Looking way back to March 11, we had discussed InnoDB's MVCC implementation. We also had discussed how InnoDB (by default) needs to keep around all versions of a record in the InnoDB undo log until all queries referencing the record either commit or roll-back. And while it may not have been entirely obvious to you, today we'll consider how long-running read-only queries can cause replication delay.

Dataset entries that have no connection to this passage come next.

Hf5TiNbN7 (R3m)

The starting structure is that of HfN (Fm-3m), with 1/7 of the Hf replaced by Ti and 1/7 of the Hf replaced by Nb in one ordered arrangement.

The geometry is from r2SCAN (our DFT code, 500 eV cutoff) under symmetry constraints. Values from the machine-learned potential PET-MAD-S 1.6 follow a separate relaxation.

Computing times, on virtual CPUs of a shared AMD EPYC server
Method | k-points | One run
r2SCAN (our DFT code) | 12×12×12 | 2.7 min on 4 CPUs
r2SCAN (VASP) | 12×12×12 | not given
r2SCAN-L (VASP) | 12×12×12 | not given
r2SCAN+SOC (our DFT code) | 12×12×12 | 5.3 min on 16 CPUs
PET-MAD-S 1.6 | n/a | under 1 s on 1 CPU
One run is the wall time to compute the 14-atom cell from scratch, at fixed geometry with those k-points, plus any analysis of its bands, orbitals and charges, which differs between methods.

The density of states is a broadened average over interpolated bands, and can be 20% or more from the value at the Fermi level itself.

The crystal is trigonal (R3m). Its primitive cell in extended XYZ format, in Å:
14
Lattice="-3.1671 0 0 1.5836 -2.7428 0 1.5836 0.9143 18.0517" pbc="T T T"
N 1.584 -0.914 16.862
N 0 -1.829 14.206
N 0 0 11.65
N -1.584 -0.914 8.996
N 0 -1.829 6.358
N 0 0 3.764
N -1.584 -0.914 1.335
Ti 0 -1.829 2.578
Nb 0 0 15.528
Hf 0 0 0.068
Hf 1.584 -0.914 12.974
Hf 0 -1.829 10.303
Hf 0 0 7.689
Hf -1.584 -0.914 5.024

Method | Formation energy (eV/atom) | Bulk modulus (GPa) | Density of states within 0.4 eV of E_F (states/eV per atom)
r2SCAN | −1.779 | n/a | 0.34
PET-MAD-S 1.6 | −1.815 | 231 | n/a

At 0 K, PET-MAD-S 1.6 finds it unstable, with imaginary vibration in a supercell of 56 atoms (down to 199i cm⁻¹).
Tetragonal HgPbSSe from first principles

This crystal was built from CdZnSSe (P-4m2; itself made from CdZnSe2 by substitution) by replacing Zn by Mg, then replacing Cd by Hg, then replacing Mg by Pb.

Method
Our DFT code relaxed the cell in HSE06, with our DFT code's soft PAW datasets, plane waves to 420 eV, Gaussian smearing of 0.02 eV, and energies, forces and stresses corrected to twice the k-points along each axis by r2SCAN's change. A copy was also relaxed with r2SCAN (our DFT code) and the machine-learned potential MACE-MPA-0.

Computing times, on virtual CPUs of a shared Intel Xeon server
Method | k-points | One run
HSE06 (our DFT code) | 5×5×2 | 2.7 min on 2 CPUs
r2SCAN (our DFT code) | 6×6×2 | 2.5 min on 1 CPU
MN12-SX (VASP) | 3×3×1 | not given
MACE-MPA-0 | n/a | under 1 s on 1 CPU
One run is the wall time to compute the 8-atom cell from scratch, at fixed geometry with those k-points, plus any analysis of its bands, orbitals and charges, which differs between methods. Semilocal runs correct the energies, forces and stresses of HSE06 (our DFT code) for a coarse k-mesh, and a single run's time leaves them out.

A machine-learned potential finds that this structure, once disturbed, distorts and gains at least 58 meV per atom. Spin-orbit coupling is left out of the properties listed below, though the crystal holds Hg and Pb. The formation energy's elemental references include the S8 molecule. The HSE06 k-mesh is coarse, which can put its gap about 0.05 eV off.

Structure
The crystal is tetragonal (P-4m2). Its primitive cell in fractional coordinates:
a, b, c = 4.482, 4.482, 12.96 Å; α, β, γ = 90°, 90°, 90°
S 0 0.5 0.1355
S 0.5 0 0.8645
Pb 0.5 0.5 0
Pb 0.5 0.5 0.5
Se 0 0.5 0.6476
Se 0.5 0 0.3524
Hg 0 0 0.762
Hg 0 0 0.238

Stability
At 0 K, HSE06 finds it unstable, with imaginary vibration at the zone centre (down to 33i cm⁻¹).

Properties
Property | HSE06 | r2SCAN | MACE-MPA-0
Band gap (eV) | 0.98 | 0.55 | n/a
Formation energy (eV/atom) | −0.289 | −0.302 | −0.241
Volume per atom (Å³) | 32.55 | 32.51 | 33.83
Harmonic-mean electron mass (m_e) | n/a | 0.254 | n/a

In HSE06 the gap is indirect. vdW-DF3-opt2 typically makes a semiconductor's gap 1.2 eV too narrow. VdW-DF3-opt2 in the program Quantum ESPRESSO disagrees on the band gap, giving 0.20 eV. PBEsol in our DFT code disagrees on the band gap, giving 0.26 eV.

Let's say that a read-only replica has been running a query for the last 10 minutes on a fairly busy system. During this time, all versions of all records read by the long-running query are being kept around in the undo logs. Each time one of these records is updated, InnoDB needs to copy it into the undo log before updating the record. While this may not seem like much, consider that for a long-running query that has visited tens of millions of rows---or worse, a full table scan---over 10 minutes. Updates to these rows will result in buffer pool pollution from the undo logs (which, you may recall, are stored in the system table space), which results in more frequent buffer pool evictions and higher disk-bound IO.

Of course, there's another concern: purge lag. On March 12, we also discussed a case where InnoDB will purge the history list length. Unfortunately, when InnoDB is unable to purge records fast enough from the undo logs, InnoDB may inject a "small" delay to the execution of DML (Data Manipulation Language) statements of no less than 5000 microseconds (or 5 microseconds in MySQL 8.0.14). This puts back-pressure on the SQL thread resulting in replication delay.

Bottom line? Keep on EXPLAINing your queries, even if they run against a dedicated read replica, and prevent slow queries and full table scans before they happen.